Exercise goal:
Filter the entries, keeping every line with the string "HSEsol".
<<<<
Simulation summary

| crystal | symmetry | system | theory | remark | ionization potential [eV] |
|---|---|---|---|---|---|
| Sn₂CaSe₃(010) | No. 12 | 12.7-Å-thick slab | DFT-LDA | - | 5.16 |
| Pd₂GeO₆ | No. 12 | ultrathin sheet, 2 ML | r²SCAN+D3(BJ)-ATM | - | 8.24 |
| ZnCd₂S₂Te(010) | No. 44 | 8.4-Å-thick slab | DFT-LDA | - | 5.40 |
| Sc₂S₃(100) | No. 70 | 3.7-Å-thick slab | r²SCAN+rVV10 | - | 6.18 |
| Au₂BrI | - | ultrathin sheet | WC | doubtful | 4.50 |
| Sr2InAs2 | Cmc21 | (100) surface, 8.6 Å film | HSE06 hybrid DFT | doubtful: this k-mesh is coarse for a metal | 3.88 |
| PH₄I | No. 129 | ultrathin sheet, 3 ML | DFT-LDA | - | 6.81 |
| CdCa₂AsSb(100) | No. 36 | 4.4-Å-thick slab | HSEsol | - | 3.96 |
| PbCa₃H₂(110) | No. 63 | 20.8-Å-thick slab | r2SCAN meta-GGA | - | 2.95 |
| VOF₃ | No. 14 | ultrathin sheet, 2 ML | DFT-LDA | - | 10.00 |
| Cd4ZnSeTe4 | R3m | (11-20) surface, 8.9 Å film | DFT (PBEsol) | - | 5.35 |
| In₃B₂PAs₄(100) | No. 44 | 7.6-Å-thick slab | HISS | - | 4.63 |
| Hg3S2Se | P3m1 | (11-20) surface, 8.4 Å film | HSEsol+SOC | doubtful: the cells may differ in a second way, such as a distortion that only some of them made, so their differences needn't come from the stated change | 6.01 |
| InBi₂S₄Cl(010) | No. 12 | 7.8-Å-thick slab | HSE06 hybrid DFT | - | 6.86 |
| hexagonal LaH₃O₃(0001) | No. 176 | 9.5-Å-thick slab | DFT (PBEsol) | - | 5.73 |
| Al₃InSb₄(010) | No. 8 | 11.1-Å-thick slab | HSE12 | - | 5.28 |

DFT results

[HSE06] monoclinic Pb₃SSe₂ in #15: ΔE_f = -0.59 eV atom⁻¹
[HSE06] monoclinic InAl₃Ga₄As₆Sb₂ in #8: minimum distance from Sb to its nearest neighbors = 2.588 Å, largest Sb–ligand distance in the first coordination shell = 2.709 Å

Computed values

| compound | space group | functional | V/N [Å^3/atom] |
|---|---|---|---|
| TiMo₂Au | P4/mmm | r2SCAN meta-GGA | 16.1 |
| CaBiZnVO₆ | P2₁ | r2SCAN meta-GGA | 11.6 |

| crystal | space group | functional | remark | formation energy referenced to the F-43m phases of HfCu4Zn and HfMn4Zn [meV/atom] |
|---|---|---|---|---|
| Cu2HfMn2Zn | Imm2, No. 44 | vdW-DF2 | doubtful: the cell and its end members may not have kept one structure | 104.9 |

Computed values

A S monovacancy in ZnMg2SeS2 (Cmc21) was studied in the study of a defect in DD-RSH-CAM (with r²SCAN's lattice and size correction), where its defect's acceptor level by DD-RSH-CAM, above the valence-band top equals 4.42 eV, its defect's deepest level by DD-RSH-CAM, from the nearer band edge equals 2.09 eV and its anion vacancy's donor level below the conduction-band bottom, by DD-RSH-CAM equals 2.09 eV.
Within r2SCAN, ZnRh2Y2(112) surface (Immm) is found to have a work function of 3.5 eV.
vdW-DF3-opt2 gives a (11-20)-oriented surface of VTi2C [P6_3/mmc, No. 194] (film thickness 7.3 Å) (remark: doubtful: it includes the strain energy of another functional's geometry) a specific surface energy of 2.31 J m⁻².

DFT-r2SCAN gives GaMg2AuCa [Fmm2, No. 42] a DOS within ~0.4 eV of EF of 0.522 states/eV per atom.

DFT-PBEsol predicts that a (110)-oriented surface of Ga2SiS [I-42d, No. 122] (film thickness 7.8 Å) has an ionization potential (IP) of 5.11 eV.

rev-vdW-DF2 predicts that a neutral Y monovacancy (next to 7 Au, 1 Sn and 6 Y) in SnAu5Y6 [Cmmm, No. 65] (calculated in a cell of 36 atoms) has a DOS within ~0.4 eV of EF of 0.632 states/eV per atom.

DFT-HSE06 gives a (11-20)-oriented surface of Al5NiPt3 [P3m1, No. 156] (film thickness 8.3 Å) a DOS within ~0.2 eV of EF of 0.419 states/eV per atom.

r²SCAN+rVV10 gives Si incorporated on the Bi sublattice in Ti2BiNaO6 [P4mm, No. 99] (1 of 4 replaced) (remark: doubtful: it relaxed to a cell whose proportions differ from the given one's by over 8%) a calculated largest spacing between adjacent energy levels near the Fermi level of 2.915 eV and a calculated gap between the highest occupied and lowest unoccupied levels of 0.000 eV. As measured, undoped Bi0.5Na0.5TiO3 (rhombohedral perovskite, R3c) has a band gap of 3.3 eV.

v2-sregTM predicts that the (10-10) surface of MgNi2In [P63/mmc] (11.1 Å film) has a DOS within ~0.2 eV of EF of 0.714 states/eV per atom.

DFT-r2SCAN predicts that neutral antisite As on the Si sublattice (site 2 of 3) in a sheet of SiAs (calculated in a cell of 36 atoms) has a work function Φ of 4.07 eV.

DFT (LDA) gives Br incorporated on the B sublattice (6-fold site) in Ru2B3 [P6_3/mmc, No. 194] (1 of 24 replaced) (remark: doubtful: it includes the strain energy of another functional's geometry) a substitution energy of 6.69 eV.

DFT-HSE06 gives the (11-20) surface of Ga3Al2P2Sb3 [R3m] (4.1 Å film) a calculated band gap of 2.20 eV.

WC gives a (110)-oriented surface of ZnAg2La3 [P4/mmm, No. 123] (film thickness 10.6 Å) (remark: doubtful: it includes the strain energy of another functional's geometry) a specific surface energy of 1.04 J m⁻².

DFT-HSE06 predicts that Ga2ScN3 [Cmc2_1, No. 36] has a calculated largest spacing between adjacent energy levels near the Fermi level of 3.643 eV and a calculated gap between the highest occupied and lowest unoccupied levels of 3.643 eV.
Formula & Symmetry & Case & Theory & Remark & Result & lab value \\
\hline
SiTe$_2$ & Ibam, No. 72 & under biaxial strain of -0.75% in the (001) plane & r2SCAN+D3(BJ) & - & lowest ω$_{opt}$(Γ) (< 0 if imaginary) 46.57 1/cm & - \\
V$_2$NbSi$_6$ & C222, No. 21 & - & rev-vdW-DF2 & - & near-Fermi-level density of states (DOS, window half-width ≈ 0.2 eV) 0.494 states/eV per atom & - \\
Pd$_2$VHfSi$_4$ & P4/mmm, No. 123 & - & N12 & - & lowest ω$_{opt}$(Γ) (< 0 if imaginary) 76.70 1/cm & - \\
Ag$_3$MgB & P6$_3$/mmc, No. 194 & - & GGA-PBEsol & - & formation enthalpy 0.21 eV/atom & - \\
InHgPS & R3m, No. 160 & - & B3LYP & - & calculated lowest direct bandgap 0.982 eV & - \\
Cu2CoCrO4 & C2/m & -2.4% biaxial strain in the (001) plane & PBEsol+DMFT & - & long-time d-shell moment in the paramagnet (maximum over sites) 2.828 μB; largest instantaneous d-shell magnetic moment 2.995 μB & - \\
InSc$_2$YN$_4$ & Pmmm, No. 47 & under biaxial strain of +0.75% in the (010) plane & r²SCAN & - & calculated band gap 1.08 eV & - \\
AgRbC$_2$ & P4/mmm, No. 123 & - & GGA-PBEsol & - & ε$_s$ 6.1 & - \\
VInSe$_2$ & P-6m2, No. 187 & - & HSE06 & - & lowest ω$_{opt}$(Γ) (< 0 if imaginary) 23.64 1/cm & - \\
Ta$_2$SrCa$_3$O$_9$ & P6$_3$/m, No. 176 & - & r²SCAN & - & electron effective mass m* 1.95 mₑ & - \\
FeMnYGe$_2$ & I-4m2, No. 119 & - & HSE06 & - & net magnetic moment μ 1.35 μB per atom & - \\
NbZrN$_2$ & Pmmn, No. 59 & - & PET-MAD-S 1.6 (machine-learned potential) & without LO-TO splitting & highest-frequency Γ mode without LO–TO splitting 520 1/cm & - \\
Sr$_2$Ba$_2$AsSbBr$_2$ & P2/m, No. 10 & - & PET-MAD-S 1.6 (machine-learned potential) & - & bulk modulus B$_0$ 25 GPa & - \\
VBaSbO$_6$ & P312, No. 149 & - & PET-OMAD-S (machine-learned potential) & - & shear modulus (VRH average) 36.38 GPa; aggregate Young's modulus Y (VRH) 96.23 GPa; elastic modulus C$_{11}$ 196.4 GPa; elastic modulus C$_{12}$ 104.3 GPa; elastic modulus C$_{13}$ 50.01 GPa; elastic modulus C$_{33}$ 94.80 GPa & - \\
B2 MnNi & - & - & r2SCAN-L & - & volume 12.4 Å3/atom & volume 13.23 Å³/atom (diffraction) \\
zinc-blende ZnS & F-43m, No. 216 & under uniaxial strain of -2% in the [001] direction & Stillinger-Weber (force field) & - & volume 19.7 Å3/atom & unstrained ZnS (F-43m): volume 20.51 Å³/atom (diffraction) \\
AlAg$_2$AsS$_4$ & P1, No. 1 & under biaxial strain of +0.8% in the (001) plane & HSE06 & - & calculated band gap 1.91 eV & - \\
Zn$_2$Ga$_2$YLa & P-3m1, No. 164 & - & rev-vdW-DF2 & doubtful: it includes the strain energy of another functional's geometry & formation enthalpy -0.60 eV/atom & - \\
PbSr$_2$O$_4$ & I4/mmm, No. 139 & - & RS-DDH & - & calculated band gap 3.09 eV & PbSr2O4 (orthorhombic Pbam): band gap 1.75 eV (powder, 300 K, UV-Vis diffuse reflectance) \\
VLaNaO$_4$ & P4/nmm, No. 129 & -2.25% [001] uniaxial strain, lateral dimensions fixed & HSE06 & not the ground state & calculated band gap 2.42 eV & - \\
AlGaCaSe$_2$S$_2$ & P2$_1$, No. 4 & - & r²SCAN & - & formation enthalpy -1.33 eV/atom & - \\
Au2SnSb & R-3m & - & HSE06 & without LO-TO splitting & highest-frequency Γ mode without LO–TO splitting 116 1/cm & - \\
galena (PbS) & - & under uniaxial strain of -1.5% in the [110] direction & r2SCAN+rVV10 & - & volume 26.1 Å3/atom & unstrained PbS (Fm-3m): volume 25.91 Å³/atom (150 K, diffraction) \\
SnAuAg & I4mm, No. 107 & - & AM05 & - & volume 19.2 Å3/atom & - \\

{"formula": "triclinic TlPuSn2Cl8", "sg": "P-1, triclinic", "xc": "r2SCAN+U", "field gradient Vzz (Tl) [×10²¹ V/m²]": -7.80, "field gradient's asymmetry (Tl)": 0.52, "field gradient Vzz (Sn) [×10²¹ V/m²]": -15.2, "field gradient's asymmetry (Sn)": 0.26}
{"formula": "AgIrCl2F4", "sg": "C2/m", "xc": "HSE06", "sizes of the largest moments within atomic spheres (Ir) [μB]": 0.89, "sizes of the largest moments within atomic spheres (F) [μB]": 0.10, "sizes of the largest moments within atomic spheres (Cl) [μB]": 0.10}
{"formula": "monoclinic CaYAgTe3", "sg": "C2/m, monoclinic", "xc": "r2SCAN+rVV10", "hole mass (along b) [m_e]": 0.15, "hole mass (at 3° from c) [m_e]": 0.87, "hole mass (at 3° from the normal to the bc plane) [m_e]": 2.3}
{"formula": "V3Cr3Ge2", "sg": "R32", "xc": "r²SCAN", "hydrostatic bulk modulus [GPa]": 110}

Calculated properties

PBE+D3(BJ) run on Sb₂Se₃ in Pnma, no. 62, (100) biaxial strain, ε = +0.75% finished: lattice parameter a = 11.60 Å, cell parameter along the b axis = 4.019 Å, c = 11.40 Å, mass per unit volume = 6.007 g cm⁻³, mean nearest-neighbour distance = 2.690 Å, shortest Sb–X distance (X in the first shell) = 2.637 Å; vs lab value: Sb2Se3 (Pnma): a = 11.781, b = 3.977, c = 11.631 Å (powder X-ray diffraction, on the paper's own axes); unstrained Sb2Se3 (Pnma): density 5.81 g/cm³ (300 K)
PBE+U run on B₄GdV in Pbam, no. 55 finished: lattice parameter a = 6.039 Å, cell parameter along the b axis = 11.70 Å, c = 3.482 Å
GGA-PBEsol run on FeMnP₂S₆, 2D slab finished: lattice parameter a = 5.865 Å, mean nearest-neighbour distance = 2.133 Å, separation of the outermost nuclei along the surface normal = 3.126 Å
LDA run on ideal beta-cristobalite GeO₂ in Fd3̄m, no. 227 (remark: doubtful) finished: lattice parameter a = 7.893 Å, mean nearest-neighbour distance = 1.709 Å
GGA-PBE run on β-Li₃O₄P, +2.4% axial strain in the [001] direction finished: lattice parameter a = 6.112 Å, cell parameter along the b axis = 5.257 Å, c = 5.016 Å, mass per unit volume = 2.386 g cm⁻³, mean nearest-neighbour distance = 1.712 Å, shortest Li–X distance (X in the first shell) = 1.949 Å; vs lab value: Li3O4P (Pmn21): a = 6.115, b = 5.239, c = 4.855 Å (diffraction, on the paper's own axes); unstrained Li3O4P (lithiophosphate, Pmn21): density 2.478 g/cm³
GGA-PBE run on gray antimony (Sb) finished: lattice parameter a = 4.377 Å, c = 11.53 Å, mass per unit volume = 6.345 g cm⁻³, mean nearest-neighbour distance = 2.950 Å, shortest Sb–X distance (X in the first shell) = 2.950 Å, maximum distance from Sb to its first-shell neighbors = 2.950 Å; vs lab value: a = 4.307, c = 11.273 Å (rhombohedral, hexagonal axes), density 6.68 g/cm³ (grey, 293 K)
GGA-PBE run on WMo in Cmmm, -0.75% biaxial strain in the (010) plane finished: lattice parameter a = 3.143 Å, cell parameter along the b axis = 4.518 Å, c = 4.453 Å, mass per unit volume = 14.70 g cm⁻³, mean nearest-neighbour distance = 2.725 Å, shortest W–X distance (X in the first shell) = 2.725 Å
PBE+U run on Fe₇O₁₅Sr₄Tm₂ in Cmmm, no. 65 finished: lattice parameter a = 4.008 Å, cell parameter along the b axis = 50.19 Å, c = 3.798 Å
rev-vdW-DF2 run on GeSi4C5 in R3m finished: lattice parameter a = 2.942 Å, c = 47.14 Å, mass per unit volume = 3.454 g cm⁻³, mean nearest-neighbour distance = 1.785 Å
GGA-PBE run on Cu₃Ni₃Sn₂ in Amm2, no. 38, (001) biaxial strain, ε = -1.5% finished: lattice parameter a = 4.250 Å, cell parameter along the b axis = 5.366 Å, c = 9.507 Å, mass per unit volume = 9.254 g cm⁻³, mean nearest-neighbour distance = 2.577 Å, shortest Sn–X distance (X in the first shell) = 2.632 Å
GGA-PBEsol run on As₂Fe₂LiNa in P4mm, no. 99 finished: lattice parameter a = 3.798 Å, c = 6.685 Å, mass per unit volume = 5.020 g cm⁻³, mean nearest-neighbour distance = 2.482 Å
GGA-PBE run on Si₄TaW in C2/m, no. 12, +1.5% axial strain in the [100] direction finished: lattice parameter a = 8.786 Å, cell parameter along the b axis = 3.244 Å, c = 6.525 Å, mass per unit volume = 9.212 g cm⁻³, mean nearest-neighbour distance = 2.647 Å, shortest Si–X distance (X in the first shell) = 2.634 Å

Computed values

When In3Ga2AlP6 (C222) is calculated with HSE06+D3(BJ)-ATM, the calculated direct gap Eg,dir is 2.075 eV.
When a two-dimensional crystal of GeBi2Te4 (biaxial in-plane strain ε = +3%) is calculated with HSE06@PBE, the calculated direct gap Eg,dir is 0.790 eV.
When AgBiOCl2 (Cmcm) is calculated with HSE06@PBE, the calculated direct gap Eg,dir is 2.644 eV.
When MgZn2O3 (Cmc21) (-1.6% uniaxial strain along [010]) is calculated with GGA-PBEsol, the calculated direct gap Eg,dir is 1.260 eV. Experiment gives MgZn2O3 (alloy, P63mc) a band gap of 3.99 eV (film, optical transmission).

Calculated properties

| crystal | space group | case | method | remark | result |
|---|---|---|---|---|---|
| LaO₉V₃ | P2₁/m, no. 11 | vanadium interstitial | r2SCAN with HSE06 band edges | further charges may be stable | number of unpaired electrons in the +5 charge state 0.00; number of unpaired electrons in the +4 charge state 1; number of unpaired electrons in the +3 charge state 2; number of unpaired electrons in the +2 charge state 1; number of unpaired electrons in the 0 charge state 3 |
| monoclinic HfO₂ | P2₁/c, no. 14 | Al-Y pair (Al_{Hf}–Y_{Hf}) | DFT-HSE06 | - | metastable double acceptor level (1−/2−) above E_v 1.27 eV; metastable double acceptor level (1−/2−) below E_c 4.41 eV |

Simulation summary

MgAlIn2 (I-4m2) (-3% biaxial strain in the (001) plane) was studied in DFT-r2SCAN, where its cell volume per atom equals 22 Å³ per atom.
Within DFT-r2SCAN, Cs₂Ag₂Si₃C (#25) is found to have a cell volume per atom of 45 Å³ per atom.
Within DFT-r2SCAN, Mg3TlN (Pm-3m) is found to have a DOS near E_F (about ±0.2 eV) of 0.265 states/eV per atom, a Voigt–Reuss–Hill shear modulus of 48.90 GPa, a VRH-averaged elastic modulus E of 121.4 GPa, a c11 of 122.2 GPa, a c12 of 56.37 GPa and a c44 of 63.75 GPa.
Within PET-OMAD-S (machine-learned potential), NaCaHgSb (#216) is found to have a formation energy of -0.6 eV per atom.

First-principles data

With HSE06, we obtain for the (100) surface of ZrCoSi3 [Cmmm] (3.8 Å film) a computed band-gap energy of 0.0 eV. With MACE-MPA-0 (machine-learned potential), we obtain for neutral antisite Sn on the Te sublattice (site 1 of 3) in ordered Sn0.8Ge0.2Te [C2/m] (30-atom cell, from the pure elements) an energy of formation of 1.1 eV. Calculations on the cesium tin sulfide CsSnS3 [P-1] with HSE06 yield a cell parameter a of 6.793 Å, a unit-cell parameter b of 7.917 Å, a unit-cell parameter c of 7.621 Å, a volumetric mass density of 3.477 g cm⁻³, a mean nearest-neighbour (NN) spacing of 2.576 Å and a separation of the closest pair of atoms of 2.088 Å. Experiment gives it a density of 3.78 g/cm³ (triclinic, single crystal, calculated from X-ray cell). Calculations on a neutral Sb vacancy (site 1 of 2) in ordered Ga0.5Al0.5As0.75Sb0.25 [Cm] (48-atom cell) with HSE06 yield a computed highest occupied to lowest unoccupied eigenvalue gap of 0.000 eV. With HSE06+D3(BJ), we obtain for the copper aluminum indium selenide Cu3AlIn2Se6 [C2] a me* of 0.17 m_e. Calculations on the ordered In0.5Ga0.5S (001) surface [C2/c] (11.9 Å film) with MGGAC yield a CBM depth below vacuum of 3.7 eV. Calculations on Y2ScGa3O9 [P63] with r2SCAN yield a formation energy from the elements of -3.0 eV/atom. Calculations on a neutral La vacancy (next to 3 N and 3 O) in CLa6N2O3 [C2/m] (36-atom cell) with HSE06 yield a density of states within about 0.4 eV of the Fermi energy of 0.161 states/eV per atom. With r2SCAN, we obtain for a (010) slab of manganese iron boride MnFeB2 [Amm2] (4.3 Å film) a vacuum work function of 4.4 eV. With BEEF-vdW, we obtain for Bi incorporated on the Be sublattice in zinc-blende beryllium sulphide (3.7% Bi) (remark: doubtful: the moment doesn't fit the electron count, so bands are partly filled on this k-mesh) a total magnetic moment per cell of 0.538 Bohr magnetons and a maximum local spin moment of 0.100 Bohr magnetons. Calculations on the Ba-Rh-Co-Sn compound BaRhCoSn2 [P4/nmm] with HISS yield a computed band-gap energy of 0.0 eV. With vdW-DF2, we obtain for Zr incorporated on the Al sublattice (site 2 of 2) in calcium monoaluminate [P2_1/m] (1 in 8) (remark: doubtful: differences from other cells or methods may come from unequal k-meshes, smearings or other settings) a maximum local spin moment of 0.478 Bohr magnetons. Calculations on P incorporated on the As sublattice in AsCuGeS [R3m] (25% P) with PBEsol yield a density of states within about 0.4 eV of the Fermi energy of 0.121 states/eV per atom. Calculations on Cu incorporated on the Fe sublattice in iron cobalt sulfide FeCo2S4 [I4_1/amd] (1 in 4) with r²SCAN+rVV10 yield a density of states within about 0.4 eV of the Fermi energy of 0.623 states/eV per atom. Calculations on the (010) surface of PbSnSTe [P21/m] (6.5 Å film) with GW (G0W0@r²SCAN) yield a computed band-gap energy of 1.4 eV. With r2SCAN, we obtain for the barium palladium gold boride Ba2Pd6AuB [R-3m] a cell parameter a of 5.895 Å and a unit-cell parameter c of 19.97 Å.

Computed values

At the r²SCAN+rVV10 level, a neutral Li monovacancy (V_Li) in trigonal LiCr₂TiSe₆ (lithium chromium titanium selenide) (space group P3̄m1) (Li-rich) shows a defect formation energy of 2.41 eV.
At the r²SCAN+U level, a neutral O monovacancy (v_O) in orthorhombic SrV₃O₇ (strontium vanadium oxide) (space group Pnma) (8d (0.05, 0.55, 0.74), O-rich chemical potentials) shows a defect formation energy of 4.62 eV.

We ran HSE06 on Mo2O3 in R-3c (temperature: 300) and found that its four-phonon contribution to the total scattering rate of heat-carrying phonons at room temperature (HSE06) is 12 % and its Λ_50 at room temperature (phonon BTE, HSE06) is 22.1 nm.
>>>>
Reply to the task:
| CdCa₂AsSb(100) | No. 36 | 4.4-Å-thick slab | HSEsol | - | 3.96 |
| Hg3S2Se | P3m1 | (11-20) surface, 8.4 Å film | HSEsol+SOC | doubtful: the cells may differ in a second way, such as a distortion that only some of them made, so their differences needn't come from the stated change | 6.01 |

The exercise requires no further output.